Nutrients washed down to the sea from cities and farms are bad right?

Historically, the Nile would flood the delta every fall, irrigate nearby agricultural land, and flow out to the Mediterranean, carrying with it nutrients to support a large and productive fishery. Construction of the dam stopped the flooding, and the fishery collapsed.

"That's when fertilizer consumption in the country skyrocketed," said Oczkowski. "The Egyptians were fertilizing the land, and then fertilizing the sea with the run-off. It also corresponded with a population boom and the expansion of the public water and sewer systems."

As a result, landings of fish in coastal and offshore waters are more than three times pre-dam levels. While increased fishing effort in recent years may have played some role in the recovery, Oczkowski's findings indicate that anthropogenic nutrient sources have now more than replaced the fertility carried by the historical flooding. . .

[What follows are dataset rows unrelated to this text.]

Properties predicted by machine learning for known or invented materials (not calculations).

Compound  Symmetry  Case  Theory  Remark  Result
tantalum trialuminide/a-ZrO<sub>2</sub> gate stack, interfacial oxygen 4.5 nm⁻²  -  -  ML-DFT (r2SCAN)  a learned potential made the glass  unrelaxed work of adhesion 2.89 J m-2
Li<sub>2</sub>ZnC<sub>7</sub>  Cmmm  neutral zinc vacancy (V<sub>Zn</sub>), at the Zn-rich extreme  ML-DFT (r2SCAN)  -  E<sub>form</sub> 1.01 eV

Estimates, from a fitted model

For each compound: ML-estimated melting temperature T_m [kelvin]; ML-estimated average volume per atom [Å³ per atom]; ML-estimated incompressibility [gigapascals]
VBr$_{3}$O: 390 27 10.9
K2SnF6: 980 15.2 26.3
sodium orthothiosilicate (Na$_{4}$SiS$_{4}$): 1100 22 28.6
CsP$_{2}$: 950 34 13.8
PGe3: 870 21 53
Co$_{4}$O$_{3}$ [I4$_{1}$/amd, no. 141]: 1600 10.2 174
Cl$_{6}$S: 230 27 7.7
LaClO3: 970 15.9 55
tellurium dichloride (TeCl$_{2}$): 480 30 14.9
Li$_{3}$Al: 670 17.6 23.8
Na2ZnSnS4: 1100 24 30.1
P2Te7: 590 32 22.1
Eu$_{2}$Ho$_{4}$Sn$_{4}$O$_{17}$: 2100 12.9 171
GdSeF [P4/nmm, no. 129]: 1800 18.7 95
NdTlO3: 1800 14.6 141
ZrPt$_{2}$ [I4/mmm, no. 139]: 2300 17.0 196
Cs$_{6}$K$_{3}$LaFe$_{4}$F$_{24}$: 970 18.3 31.7
Li3WN3: 1200 11.5 63
La$_{7}$Pt$_{3}$: 1300 30 47.2
TlSn$_{3}$I$_{13}$: 460 44 9.7
Hf5Sn4: 2100 22 118
Sb4Se2S: 840 27 40.7
Sr2FeSbSe5: 1200 27 40.7
Zn$_{3}$Ga$_{2}$Br$_{12}$: 550 31 13.7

These results have raised questions among many scientists about the value of anthropogenic sources of nutrients to ecosystems.

"We're programmed in the West to think of nutrient enrichment of coastal systems as bad," Oczkowski said. "Here in Rhode Island we've spent hundreds of millions of dollars to upgrade sewage plants to reduce nutrient loading into Narragansett Bay. And it's a major issue in the Chesapeake Bay and in the Gulf of Mexico, where run-off of fertilizers from the country's breadbasket into the Mississippi River has caused a dead zone in the Gulf.

"But the Egyptians don't think it's a bad thing. For them, it's producing tons of fish and feeding millions of hungry people. It's forcing us to reconsider whether we can say that nutrient inputs are always a bad thing."

Of course not. It depends on the ecosystem's characteristics. There are clearly places that are harmed by nutrient runoff, places that are not, and places that hugely benefit. FWIW, it's the same on land as in the sea, as we should expect.